The step up is just massive. Graham Potter is a great coach, but the question marks are around if he can handle big egos, constantly losing players to international breaks, and mid-week European games. It just doesn't allow for the amount of "coaching time" he can get at Brighton. Klopp's always mentioned the lack of opportunities to work on things given fixture congestion, and that's a part of the challenge of a non-European coach going to a team that demands European football. Rodgers hasn't exactly been able to handle that either, despite outperforming with Leicester for years.
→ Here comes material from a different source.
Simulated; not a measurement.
{"formula": "AgIO3", "space_group": "Pca2_1", "property": "relaxed structure and ground state", "method": {"name": "LAK", "program": "VASP 6.6.1", "in_general": "The crystal is relaxed with density functional theory in VASP, a plane-wave PAW code, using LAK, a meta-GGA functional, with spin. DFT starts from a learned potential's guess (PET-MAD or PET-OMat) where that lies near the starting structure, and from the starting structure too where the guess goes far. A few collinear magnetic orders are tried wherever a moment survives, and the relaxation keeps the starting symmetry unless such an order lowers it. All this is at 0 K, for perfectly ordered crystals, without zero-point energy, spin–orbit coupling, a Hubbard U or long-range dispersion forces. VASP gives the energies, forces and stresses, and our own optimiser moves the atoms and the cell, with the stress corrected for the finite cutoff."}, "structure": {"cell": {"a": 15.285, "b": 7.658, "c": 5.667}, "sites": [["Ag", "4a", 0.2089, 0.0994, -0.0276], ["Ag", "4a", 0.2094, 0.6098, 0], ["I", "4a", 0.0831, 0.8525, 0.5128], ["I", "4a", 0.0839, 0.3531, 0.4353], ["O", "4a", 0.0881, 0.1797, 0.2148], ["O", "4a", 0.0851, 0.5403, 0.238], ["O", "4a", 0.0891, 0.0399, 0.709], ["O", "4a", 0.093, 0.6791, 0.7311], ["O", "4a", 0.1952, 0.8536, 0.3996], ["O", "4a", 0.198, 0.3534, 0.5279]], "relaxed_in": "LAK", "starting_structure": "a calculated one from the Materials Project", "before_relaxation": {"space_group": "Pca2_1", "cell": {"a": 15.531, "b": 7.364, "c": 5.798}, "sites": [["Ag", "4a", 0.2039, 0.096, 0], ["Ag", "4a", 0.2084, 0.6339, 0.0308], ["I", "4a", 0.0837, 0.8596, 0.5249], ["I", "4a", 0.0894, 0.3648, 0.4359], ["O", "4a", 0.0824, 0.1827, 0.216], ["O", "4a", 0.0825, 0.5629, 0.2411], ["O", "4a", 0.0895, 0.0592, 0.7165], ["O", "4a", 0.0985, 0.6749, 0.7354], ["O", "4a", 0.1958, 0.867, 0.4099], ["O", "4a", 0.2065, 0.3626, 0.4809]]}}, "values": {"volume_Å3_per_atom": 16.58, "density_g_per_cm3": 5.66, "formation_energy_eV_per_atom": -0.474, "band_gap_eV": 2.95, "least_direct_gap_eV": 2.98, "magnetic_order": "none"}, "measured": ["Measured at an unlisted temperature: a = 15.170 Å, b = 7.265 Å and c = 5.786 Å (Masse and Guitel, Journal of Solid State Chemistry, 1980; COD 1509389). The relaxed volume is 4.0% larger. In the measured cell, the relaxed fractional coordinates put the farthest atom 0.78 Å from its measured place. One Ag atom's 6 nearest O in the measured crystal lie at a mean of 2.53 Å, and in the relaxed one the same atoms lie at a mean of 2.74 Å. Either the calculation or the measurement may be at fault, since published coordinates are often much less sure than the cell."], "notes_on_the_results": {"notes": ["Relaxed AgIO₃: space group Pca2_1, 40 atoms in the primitive cell, 16.58 Å³ per atom, 5.66 g/cm³", "Neighbours: Ag1 has 4 O at 2.38 to 2.43 Å and 2 Ag at 3.10 Å [AgO₄, with angles of 79 to 140°]. Ag2 has 5 O (4 at 2.39 to 2.44 and 1 at 2.94 Å) and 2 Ag at 3.09 Å [2 more O at 3.32 to 3.33 Å]. I1 and I2 have 3 O at 1.82 to 1.83 Å [IO₃ trigonal pyramid]. O1, O2, O3 and O4 have 1 I at 1.82 Å and 1 Ag at 2.38 to 2.41 Å (I–O–Ag 122 to 131°). O5 has 1 I at 1.83 Å and 3 Ag (1 at 2.42, 1 at 2.44 and 1 at 2.94 Å). O6 has 1 I at 1.82 Å and 2 Ag at 2.43 Å.", "The strongest bonds, judged by their lengths, form layers, and the shortest contact between those is I–O at 2.87 Å.", "DFT ends in this structure both from the starting structure and from a learned potential's guess.", "Formation energy: −0.474 eV per atom, from fcc Ag (space group Fm-3m), solid I₂ (space group Cmce) and O₂ molecules.", "Magnetism: no moments survive from a start with parallel spins.", "Band gap (LAK): 2.95 eV, indirect, from the zone-boundary point k = (0, 0.5, 0) to Γ. The least direct gap is 2.98 eV, at Γ. Here k is in the reciprocal axes of the conventional cell."]}, "run_times": {"this_calculation": ["The learned potential PET-MAD, first guess at the structure, which DFT may not use (40 atoms): 17 s on 4 vCPUs (AMD EPYC).", "VASP, LAK single point, 2 runs (40 atoms, 8 k-points, spin-polarised, light settings): 29 to 30 min each on 4 vCPUs (AMD EPYC).", "The learned potential PET-OMat, finite-difference Hessian to precondition DFT's relaxation, 3 runs (40 atoms): 14 to 17 s each on 4 vCPUs (AMD EPYC), summing to 48 s.", "VASP, LAK relaxation, 3 runs (40 atoms): from 35 min (9 k-points, 14 steps) to 66 min (8 k-points, 16 steps) on 16 vCPUs (AMD EPYC), summing to 2.4 h.", "VASP, LAK single point with band energies (40 atoms, 18 k-points, bands at 44 k-points): 37 min on 16 vCPUs (AMD EPYC).", "Together these used 52 vCPU-hours."]}}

German coaches are in vogue, but that's also due to their league being very competitive beyond Bayern. Both Klopp and Tuchel coached Mainz in Europe (although I think Klopp's was the Fair Play entry) for a bit. Both were able to manage multiple competitions at Dortmund. They were no strangers to the Champions League when they left Bundesliga. Julian Nagelsmann finished 4th with Hoffenheim, lost to us in the CL qualifiers and had a poor EL campaign, but then qualified for CL again before coaching in the CL at Leipzig. It didn't work out for Marco Rose after coaching in the CL with Gladbach as his Dortmund tenure was no good, but it shows a variety of young coaches getting CL experience. You're hardly going to get this at West Ham, Villa, and the like.
Stevie's European experience with Rangers is a plus, but he'd been better off going to a Bayer Leverkusen type team (good young talent with CL qualification ability) than a Villa, but as we know, it's hard for English/British managers to go abroad with the language issues as well.
The best you can hope for is the Lampard route (Chelsea sacked so many managers he ended up high on their list) or the Rodgers route (given an opportunity by Liverpool perhaps earlier than typical and then continuing to build a managerial CV), but even then it's hard. Maybe the Arteta route if there's a good number 2 that could get a chance (but even then that was a stretch by Arsenal).
Clubs like Dortmund, Leverkusen, Leipzig, Gladbach, etc can't go and hire Conte or Ancelotti or whatever. But when clubs like Everton are hiring Ancelotti, Spurs hiring Mourinho and Conte, Villa fans demanding Poch, etc, top clubs are rarely going to take a chance on a Steve Cooper (awesome player development), Graham Potter, or the like. Stevie has the reputation and strong track record at the start of his managerial career which could give him more opportunities, but big-spending Villa probably wasn't the right choice. But then again, what PL team would've been?